Rio police kill drug gangsters in crime crackdown
RIO DE JANEIRO, Jan 25 (Reuters) One gangster died and two police officers were injured in a shootout during the second day of a joint raid by some 250 troops and police on a northern Rio slum, authorities said today.
Five bandits were gunned down and 14 suspected drug gangsters were arrested in Wednesday's 12-hour crackdown on the Vila Cruzeiro slum, a military police official said.
''It's quiet now. Shops and schools have reopened,'' the official said.
Last week nearly 500 troopers in the paramilitary National Public Security Force were sent to Rio de Janeiro state.
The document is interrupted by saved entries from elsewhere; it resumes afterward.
Na2CuTaS4 (I-42m)
functional: HSE06 hybrid DFT
calculated smallest valence-to-conduction band separation at the same k-point: 2.82 eV

SbSBr (Pnma, no. 62)
functional: derived from a calculation of effective masses (r²SCAN on HSE06+D3's structure, without spin-orbit coupling)
limited conduction-band density-of-states mass m$_d$ from r²SCAN: 1.46 m_e

monoclinic AlNbO$_4$ (C2/m, no. 12)
functional: r²SCAN, fully quasi-harmonic
orientationally averaged coefficient of linear thermal expansion α$_L$ at 300 K from fully quasiharmonic r²SCAN calculations: 3.6 10⁻⁶/K

BaPbHf2S6 (Pmn21)
functional: r²SCAN+rVV10
static dielectric constant ε$_0$: 60

HfSeS$_2$ (P2$_1$/m, no. 11)
functional: r²SCAN+D4, averaged at 300 K
mean hole effective mass m$_h$*: 0.64 m_e

C$_2$H$_2$I$_2$ (P2$_1$/c, no. 14)
functional: r²SCAN+rVV10
calculated smallest valence-to-conduction band separation at the same k-point: 3.55 eV

defect chalcopyrite CdIn2Te4 (I-4)
functional: r²SCAN+rVV10
highest hole effective mass in any crystal direction: 0.60 m_e
energy separation between the highest and second-highest valence bands at the VBM k-point: 0.00 eV
minimum CB to CB+1 separation ΔE$_{min}$ around the CBM: 0.56 eV
minimum splitting between the top two valence bands near the VBM: 0.00 eV
abs(E$_c$↑ − E$_c$↓): 0.00 eV
absolute VBM offset between spin channels: 0.00 eV

Ti$_2$CuSb$_3$ (P-4m2, no. 115)
functional: r2SCAN meta-GGA
remark: the magnetic order is undecided
largest atomic magnetic moment: 0.18 μB
magnetic polarization J: 0.05 T
unsigned degree of spin polarisation at E$_F$: 14 %

La3Al (Pm-3m)
functional: DFT (PBEsol)
enthalpy of formation: -0.2 eV per atom

LiV2Os (Fm-3m)
functional: r2SCAN meta-GGA
magnetization M: 0.0 μB per atom

Zn$_2$NBr (I-42d, no. 122)
functional: r2SCAN meta-GGA
ρ: 5.28 g/cm^3
decomposition energy ΔE$_d$ (compound minus competing phases): 18 meV atom⁻¹
atomization energy per atom: 2.76 eV per atom

Sb2I3Cl3 (R3)
functional: r²SCAN+rVV10
enthalpy of formation: -0.7 eV per atom

BaOs2Sb2 (I4/mmm)
functional: r²SCAN+rVV10
cell volume per atom: 24 Å3/atom

Na$_3$LiTi$_2$O$_6$ (C2/m, no. 12)
functional: r2SCAN meta-GGA
magnetization M: 0.0 μB per atom

Ba$_2$HgWO$_6$ (R-3, no. 148)
functional: r²SCAN, averaged at 300 K
mean hole effective mass m$_h$*: 0.82 m_e

Cs2As2N (Fmmm)
functional: DFT (PBE)
cell volume per atom: 36 Å3/atom

Re$_2$Al$_3$ (P-3m1, no. 164), NM calculation
functional: r2SCAN meta-GGA
ρ: 9.02 g/cm^3
electronic density of states at the Fermi level N(E$_F$): 0.677 per eV per atom

spinel MgAl$_2$Se$_4$
functional: HSE06 hybrid DFT
magnetization M: 0.0 μB per atom

Ba2IrH5 (I4mm)
functional: HSE06 with spin-orbit coupling
HSE06 spin splitting at the conduction band minimum: 0.000 meV
energy gap E$_g$ from the HSE06 hybrid functional with spin–orbit interaction: 0.79 eV
VBM spin splitting (HSE06): 54 meV
difference between the minimum direct gap and the fundamental gap (HSE06+SOC): 0.00 eV
valley splitting at the valence band maximum (HSE06): 54 meV

ThTcBN (P4/nmm, no. 129)
functional: r2SCAN meta-GGA
remark: the magnetic order is undecided
magnetization M: 0.1 μB per atom

Li$_9$Y (P4/mmm, no. 123)
functional: r2SCAN meta-GGA
enthalpy of formation: 0.0 eV per atom

Tc$_2$BeB$_2$ (P4/mbm, no. 127)
functional: r2SCAN meta-GGA
ρ: 8.01 g/cm^3
atomization energy per atom: 6.28 eV per atom
electronic density of states at the Fermi level N(E$_F$): 0.124 per eV per atom

Pb$_2$SiSe$_4$ (P2/c, no. 13)
functional: r²SCAN, averaged at 300 K
mean hole effective mass m$_h$*: 0.24 m_e

Cs$_2$Tc$_3$Ge$_3$ (P-6m2, no. 187)
functional: the learned potential PET-MAD, at its own relaxed structure and not DFT's
MLIP-relaxed volume: 27.71 Å3/atom
formation energy ΔE$_f$ with structures relaxed and evaluated by a machine-learned interatomic potential: -0.169 eV per atom
MLIP energy above competing phases (MLIP-relaxed structures): 46 meV atom⁻¹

They are the advanced guard of about 6,000 troops to boost security ahead of the Pan American Games in Rio in July.
The force will initially patrol highways and guard state borders to curb drug and gun smuggling.
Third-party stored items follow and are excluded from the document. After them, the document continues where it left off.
Task: estimate the HSE06 result for K2Li4LaAcAs4 (C2/m, #12).
Answer: ΔE_mix vs. P-3m1 KLi2AcAs2 and P-3m1 KLi2LaAs2 3.018 meV per atom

First-principles data

L12 Rh3Ti; PBEsol; average electron speed at the Fermi level 4.046 10⁵ m/s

{"compound": "Nb(CH3O)* + H* → Nb* + CH3OH* step on the Si-terminated (10-12) facet of NbSi2", "method": "rev-vdW-DF2", "remark": "a much lower path may exist", "length of the breaking Nb-O bond in the transition state [Å]": 3.52, "transition-state O–H distance for the bond being formed [Å]": 1.36, "magnitude of the imaginary vibrational wavenumber at the saddle point, slab kept rigid [cm^-1]": 1313, "total net Bader charge of the adsorbed species in the TS geometry [e]": 0.08, "ΔE_ZPE‡ for the forward reaction [eV]": -0.08}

Crime fighting has been hampered by disputes between federal and state authorities and lack of cooperation between police forces.
State governor Sergio Cabral requested military aid after a wave of violence in December during which at least 19 people were killed, including seven civilians burned alive in a bus.
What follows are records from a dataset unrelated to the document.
DFT results

crystal & symmetry & method & remark & onset of direct absorption at 1 per μm [eV] & theoretical onset above band gap [eV] & onset of direct absorption at 10 per μm [eV] & direct absorption at 589 nm [per μm] & efficiency of an ideal solar cell 0.5 μm thick by direct absorption [%] \\
\hline
KTl2PrI6 & R3, rhombohedral & r2SCAN+rVV10 shifted to the HSE06 gap & 4f levels left out & 3.75 & 0.08 & 3.91 & 0.00 & 0.4 \\
KLi$_{2}$AgBr$_{4}$ & I$\bar{4}$2m, #121 & r2SCAN+rVV10 shifted to the HSE06 gap & - & 4.49 & 0.03 & 5.51 & 0.00 & 0.0 \\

| crystal | symmetry | system | method | largest on-site spin moment [Bohr magnetons] |
|---|---|---|---|---|
| AlCoFe | P3m1 | neutral Fe(Co) defect (8-fold site), 36-atom supercell | r2SCAN | 2.901 |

In the first combined operation on Wednesday, the military and civil police officers supported by two helicopters raided Vila Cruzeiro in search of arms, drugs and bandits suspected of being responsible for the recent crime wave, the state's Public Security Secretariat said.
''Secrecy was the key to success,'' Public Security Secretary Mariano Beltrame said in a statement, adding that similar operations will follow.
Among the captured was Edgard Alves de Andrade, known as ''Doca,'' the suspected drug kingpin in Vila Cruzeiro. Police seized guns, grenades, mobile phones, a radio transmitter and 10 kilos (22 pounds) of cocaine and marijuana blocks.
Also today, a Rio de Janeiro court upheld a 444-year prison sentence imposed on drug trafficker Anderson Goncalves.
It followed an automatic retrial after his conviction in November for involvement in the burning of a Rio bus that caused the deaths of five people, including a baby.
Crime, fueled by drugs and poverty, is a huge problem in Brazil, especially in large cities such as Rio de Janeiro.
Poorly paid and underequipped police say they lack the firepower to deal with the heavily armed drug gangs that rule the hillside slums overlooking seafront apartment buildings in this tourist city.